Does Chrome have a built-in download accelerator like Firefox?
Yep, here is a simple download manager extension:
a couple of more options listed on our Best Chrome Extensions page, //www.makeuseof.com/pages/best-chrome-extensions#browsing
I've found with Chrome that the only increase in speed with a download accelerator is minimal and pretty much a waste of time. If you do have a decent connection (and most do), downloads are pretty fast!
Now if there was only a way to get rid of that pesky download bar on the bottom of the screen! Chrome needs to take a cue from Opera and have it disappear once the download is complete.
Why don't you just close the download bar? Simply hit the X on the far right. Sure, it's not automatic, but it's simple enough. :)
I wouldn't want the download bar to disappear automatically after the download finished; at least not until I have had a chance to open the file. And it actually does disappear after that! I find that practical.
If you have ever used a download accelerator you'll realize how stupid your comment is. The download bar on Chrome is 1/8th the speed of an accelerator, on a good day.
To original poster: basically the answer is NO. This is the single biggest thing keeping me from moving to Chrome full time.
No it isn't. I don't know what you have found, but DAs are a multiple times faster. For people living outside the USA.
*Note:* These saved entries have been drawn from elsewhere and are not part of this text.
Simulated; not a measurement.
{"formula": "CuInGa2", "space_group": "Cmcm", "property": "plasma frequency and Fermi velocity", "method": {"name": "r²SCAN", "program": "The DFT code and BoltzTraP2 26.3.1", "known_error": "In our tests on 28 metals, its plasma frequencies missed the measured ones by 13% in the median and were mostly too high, most of all in the magnets Fe and FeSn, at 1.7 and 2.6 times the measured."}, "notes": ["BoltzTraP2 interpolated the bands from 1748 irreducible k-points. The sums over the Fermi surface are at 300 K, without spin–orbit coupling. The plasma frequency is Drude's, unscreened. All electrons are taken to have one mean free path λ, which isn't calculated. Correlations that make electrons heavier are left out."], "values": {"plasma_frequency_eV": 8.13, "rms_fermi_velocity_1e5_m_per_s": 11.2, "resistivity_times_mean_free_path_1e-16_ohm_m2": 8.94, "lowest_plasma_frequency_eV": 7.42, "highest_plasma_frequency_eV": 8.8, "resistivity_times_mean_free_path_along_best_axis_1e-16_ohm_m2": 7.85, "resistivity_times_mean_free_path_along_worst_axis_1e-16_ohm_m2": 10.2}, "structure": {"cell": {"a": 3.931, "b": 9.356, "c": 7.629}, "sites": [["Cu", "4c", 0, 0.2253, 0.25], ["In", "4c", 0, 0.9421, 0.25], ["Ga", "8f", 0, 0.3548, 0.5455]], "relaxed_in": "r²SCAN", "starting_structure": "a calculated one from the Alexandria database"}, "ground_state": {"method": "r²SCAN", "program": "dft", "energy_above_hull_meV_per_atom": 95, "magnetic_order": "none"}, "notes_on_the_results": {"notes": ["The plasma frequency is 8.80 eV along b, 8.11 along a and 7.42 along c, with a root mean square of 8.13. On their own k-mesh, these sums have 0.35 states per eV and atom at the Fermi level.", "The resistivity times λ is 7.85 × 10⁻¹⁶ Ω m² along b, 9.08 along a and 10.2 along c, with a harmonic mean of 8.94."]}, "run_times": {"this_property": ["r²SCAN single point with band energies (8 atoms, 400 k-points, bands at 102 k-points): 26 s on 4 vCPUs (AMD EPYC).", "r²SCAN single point with band energies, 6 runs (8 atoms, 400 k-points): from 11 s (bands at 248 k-points) to 28 s (bands at 1,748 k-points) on 16 vCPUs (AMD EPYC), summing to 99 s.", "BoltzTraP2, band interpolation and Boltzmann transport, 4 runs (8 atoms): from 16 s (7 bands, 248 irreducible k-points) to 31 s (7 bands, 1,748 irreducible k-points) on 4 vCPUs (AMD EPYC), summing to 83 s.", "Together these used 34 vCPU-minutes."]}}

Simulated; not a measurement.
{"formula": "CdInF5", "space_group": "C2/c", "property": "spin–orbit splittings at the band edges", "method": {"name": "r²SCAN with spin–orbit coupling", "program": "dft", "known_error": "In our tests on 11 semiconductors with no atom heavier than tellurium, r²SCAN's split-off energies were typically 5% under the measured ones (in Carrier and Wei, arXiv:cond-mat/0403409), while its gaps are usually too narrow, and its spin splittings have had only one test against measurement (Sakano et al., arXiv:1205.3005)."}, "notes": ["The bands, and so the gap, were made self-consistent with spin–orbit coupling, with no atom moved.", "The crystal has an inversion, which with time reversal keeps every level twofold, so no band's spins are split.", "Coordinates of k are in the reciprocal axes of the conventional cell.", "The remaining notes are on the crystal's structure and ground state.", "The gap of a halide in r²SCAN is typically 25 to 35% too narrow, by our tests."], "structure": {"cell": {"a": 9.194, "b": 6.66, "c": 7.942, "beta": 115.26}, "sites": [["Cd", "4e", 0, 0.463, 0.25], ["In", "4a", 0, 0, 0], ["F", "4e", 0, 0.1045, 0.25], ["F", "8f", 0.0231, 0.3055, 0.9687], ["F", "8f", 0.2426, 0.0422, 0.632]], "relaxed_in": "r²SCAN", "starting_structure": "a calculated one from the Alexandria database"}, "values": {"r²SCAN_gap_without_the_coupling_eV": 4.08, "r²SCAN_gap_with_the_coupling_eV": 4.08, "valence_top_at": "near k = (0.15, 0.02, −0.31)", "conduction_bottom_at": "Γ", "valence_spin_splitting_meV": 0, "valence_spin_splitting_coefficient_α_eV_Å": 0, "conduction_spin_splitting_meV": 0, "conduction_spin_splitting_coefficient_α_eV_Å": 0}, "ground_state": {"method": "r²SCAN", "program": "dft", "energy_above_hull_meV_per_atom": 48, "magnetic_order": "none"}, "notes_on_the_results": {"notes": ["Without the coupling, neither edge is a threefold level that lies clear of the other bands, so no split-off energy is given."]}, "run_times": {"this_property": ["r²SCAN+SOC single point with band energies (14 atoms, 48 k-points, with a search for the band edges over many further k-points): 23 s on 16 vCPUs (Intel Xeon)."]}}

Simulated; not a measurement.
{"formula": "Au4I3Cl", "space_group": "Cmm2", "property": "spin–orbit splittings at the band edges", "method": {"name": "r²SCAN with spin–orbit coupling", "program": "dft", "known_error": "In our tests on 11 semiconductors with no atom heavier than tellurium, r²SCAN's split-off energies were typically 5% under the measured ones (in Carrier and Wei, arXiv:cond-mat/0403409), while its gaps are usually too narrow, and its spin splittings have had only one test against measurement (Sakano et al., arXiv:1205.3005)."}, "notes": ["The bands, and so the gap, were made self-consistent with spin–orbit coupling, with no atom moved.", "Coordinates of k are in the reciprocal axes of the conventional cell.", "The remaining notes are on the crystal's structure and ground state.", "In our tests on compounds of Rh, Ir, Pd, Pt or Au with oxygen or a halogen, the gap in r²SCAN+rVV10 was typically 30 to 50% narrower than HSE06's, which may itself be too wide.", "With spin–orbit coupling a gap in r²SCAN+rVV10 is usually too narrow, so it needn't be nearer the real one than the gap without."], "structure": {"cell": {"a": 5.953, "b": 6.054, "c": 13.332}, "sites": [["Au", "4d", 0.2517, 0, 0], ["Au", "4e", 0, 0.2519, 0.4733], ["I", "2a", 0, 0, 0.1615], ["I", "2a", 0, 0, 0.6309], ["I", "2b", 0, 0.5, 0.8364], ["Cl", "2b", 0, 0.5, 0.3353]], "relaxed_in": "r²SCAN+rVV10", "starting_structure": "a calculated one from the Open Quantum Materials Database"}, "values": {"r²SCAN_gap_without_the_coupling_eV": 1.46, "r²SCAN_gap_with_the_coupling_eV": 1.33, "valence_top_at": "Γ", "conduction_bottom_at": "near k = (0.48, 0.49, 0)", "valence_spin_splitting_meV": 0, "valence_spin_splitting_coefficient_α_eV_Å": "under 0.05", "conduction_spin_splitting_meV": 9, "conduction_spin_splitting_coefficient_α_eV_Å": 0.24}, "ground_state": {"method": "r²SCAN+rVV10", "program": "dft", "energy_above_hull_meV_per_atom": 15, "magnetic_order": "none"}, "notes_on_the_results": {"notes": ["Without the coupling, neither edge is a threefold level that lies clear of the other bands, so no split-off energy is given.", "Spins at the valence edge: the band's two branches lie within 1 meV of each other. Near Γ they have no splitting that is linear in k, or one with a coefficient under 0.05 eV Å. The fit gives about 0.031, which is too small to be resolved here.", "Spins at the conduction edge: the band's two branches lie 8.8 meV apart. The edge lies 0.019 Å⁻¹ from the zone-boundary point k = (0.5, 0.5, 0), where time reversal makes them meet, and 2.1 meV lower than the band there. Near that point they part by 2αk, with a linear coefficient α of 0.24 eV Å roughly along [1 1 0], 0.12 roughly along [1 −1 0], and next to nothing at right angles to both. The spins circle round the point at right angles to k, in Rashba's pattern. Their component along any one axis makes up at most 79% of their squared length, with each direction of k weighted by its splitting squared. The points that are equivalent to it, or nearly, have other axes, and over them all the share is 60%. Rashba's pattern makes up 87% of the spins' squared length, with the same weights."]}, "run_times": {"this_property": ["r²SCAN single point, 2 runs (8 atoms): 12 s (36 k-points) and 28 s (216 k-points) on 4 vCPUs (Intel Xeon).", "r²SCAN single point with band energies, 2 runs (8 atoms, 36 k-points): 15 s (bands at 9 k-points) and 34 s (bands at 63 k-points) on 4 vCPUs (Intel Xeon).", "r²SCAN+SOC single point with band energies (8 atoms, 36 k-points, with a search for the band edges over many further k-points): 45 s on 16 vCPUs (Intel Xeon).", "Together these used 18 vCPU-minutes."]}}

My connection is not great and for some of the files I download, an assistant is useful. I use Flashget through the FF plugin and Google extension "Download Assistant" (from the app store) which integrate with Flashget.
I use Free Download Manager - http://www.freedownloadmanager.org/
It can be installed or downloaded as a portable application & has support for torrent files too. I've been using it for as long as I can remember. Once open, it puts a small box-like icon at the bottom corner of your screen and you simply drag download links to this box and FDM's "Add new download" window pops up.
Contrary to what Mike says up here, I do find that when downloading files with FDM, they do in fact download faster than when simply using either FF's or Chrome's native download manager. Dunno why, but that's what it seems like to me!
Anyways, hope my 2 cents helps.
I didn't mean to imply that they don't help in general.
They might speed things up in several situations for example when files are hosted on CDN and the direct link is available. In this situation they are able to use multiple mirrors and change to a faster one for the remaining parts of the download.
For me I mostly end up on authentication based Amazon S3, other CDN with temporary download links or full speed servers where my bandwidth already is at max. This is why I stopped using DAP years ago.
Your explanation makes the situation much clearer to me. Cheers!
Chrome only got a normal Download Manager (the Download window, like FireFox).
Maybe look into the Chrome Webstore. There are a lot of download related Extensions and Apps available.
But looking at todays web I don't think Download Accelerators are that useful anymore.
First of all most servers already offer a great deal of bandwidth ~ enough to utilize yours.
Then, most of the time you click a download link you are forwarded to some sort of download script. Unless this script forwards the direct link to the file the manager won't be able to open parallel connections to it.
Also with all the session cookies and links chances are high that a download link isn't valid anymore once you opened it, therefor preventing the download accelerator from doing it's work.